There must be at least one AM that is available now and has sound quality comparable to cassette tape.

I miss being able to play music and excerpts from strange films on my outgoing message. Current digital AMs can barely reproduce a single voice without munchkinization. More complex sounds can't be reproduced at all.
 
Jun 6, 2002 at 12:40 PM Post #2 of 5
About a year ago, I found a Panasonic dual-cassette answering machine at a store next to Canal Dev. It was the last one they had. The machine sounds great but I'm afraid I don't know where you'll find it these days.

It seems like every major manfacturer likes forcing consumers to accept low resolutions for DIY recording equipment. That's why we're sitting here talking about minidiscs in 2002.
 
Jun 6, 2002 at 7:13 PM Post #3 of 5
actually it is not the answering machine that limits the fidelity of the audio but the receiving end , the telephone.
Have you ever had a person call you up and say
"Hey , you just gotta hear this new CD I picked up" and when played on the phone sounded like pure crap ?
 
Jun 6, 2002 at 10:20 PM Post #4 of 5
Rick is right. The telephone is limited to 4 KHz.

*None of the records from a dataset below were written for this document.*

Computed values

formula	symmetry	case	functional	remark	result	experiment
trigonal Ga6Al2TeSe7	P3m1	-1% (10-10) biaxial strain	SevenNet-l3i5+D3(BJ) (machine-learned potential)	-	E_strain 0.840 meV per atom; avg. in-plane stress (+ = tension) -0.556 GPa	-
cubic lithium oxide (Li2O)	Pn-3m	-	RPBE	-	cell volume per atom 13.0 A^3/atom	Li2O (Fm-3m): volume 8.22 Å³/atom (diffraction)
LaNiInGa	Cmmm	-	MACE-MPA-0 (machine-learned potential)	-	bulk modulus 67 GPa	-
tetragonal titanium sulfide (TiS2)	P4_2/nmc	-	LDA	-	density of states within about 0.2 eV of the Fermi energy 0.118 states/eV per atom	-
cubic barium tantalum oxide (BaTaO3)	Pm-3m	-	r2SCAN	-	cell volume per atom 13.7 A^3/atom	-
rhombohedral strontium aluminum tin oxide (SrAl2SnO6)	R32	-	PBEsol	doubtful	direction-averaged hole mass mh (harmonic mean) 2.255 m0	-
cinnabar-phase CdTe	-	-1.5% (0001) biaxial strain	PBE	-	E_strain 2.625 meV per atom; avg. in-plane stress (+ = tension) -0.826 GPa	-
trigonal W2TeO9	P-3m1	-	MACE-MPA-0 (machine-learned potential)	-	C44 180.3 GPa; Poisson's ratio (Hill) 0.243; isotropic aggregate VP 7.334 km/s; aggregate shear-wave velocity VS 4.273 km/s; θD from the mean sound velocity 582.7 K	-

Digital phone lines is 8 KHz sampling and 8 bit resolution and sometime the phone companies will even steal some of the bit.

Digital answering machine also compress the data or record at even lower resolution to save memory.
 
Jun 7, 2002 at 7:31 AM Post #5 of 5
Quote:

Originally posted by dvw
Digital answering machine also compress the data or record at even lower resolution to save memory.

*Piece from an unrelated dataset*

Calculations on NaSn3 [#221] ([001] axis strained uniaxially by +2.4%) with DFT-LDA yield a density of states within about 0.2 eV of the Fermi level of 0.415 states/eV per atom and a uniaxial stress, positive in tension of 0.566 GPa.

I believe that your "even lower resolution" is probably what Scrypt's complaining about. I bought a dual-cassette specifically because my outgoing music sounded unrecognizable on the crap digital Sony I had before that. I mean, I understand the quality isn't going to be decent. But callers should be able to make sense of the message. A theme from Mahler's Ninth Symphony should be recognizable to people who know the piece.

Right now, I have organ music from Carnival of Souls on my outgoing message. I couldn't do that if I were still using that stupid Sony.

Working with music engineers and graphic artists for years has taught me that, when going from a high to a low resolution, it's important to limit the number of times a source is re-digitized, and also that the source should be as high-res as possible. That might be why cassette answering machines make more sense sonically than digital ones.

A rock producer I sometimes work with insists on recording basic tracks through something retro (in his case, a George Martin Neve with Massenberg automation going into a 24-track analog reel-to-reel) and *then* transferring the recording to ProTools. I know it's overkill to talk about an answering machine in those terms, but maybe the principle is the same.

Same thing with a scan going into Photoshop at 1200 dpi to be edited and then bumped to 72 dpi for a web page, right? The important thing is to input the image at the highest resolution before compressing it.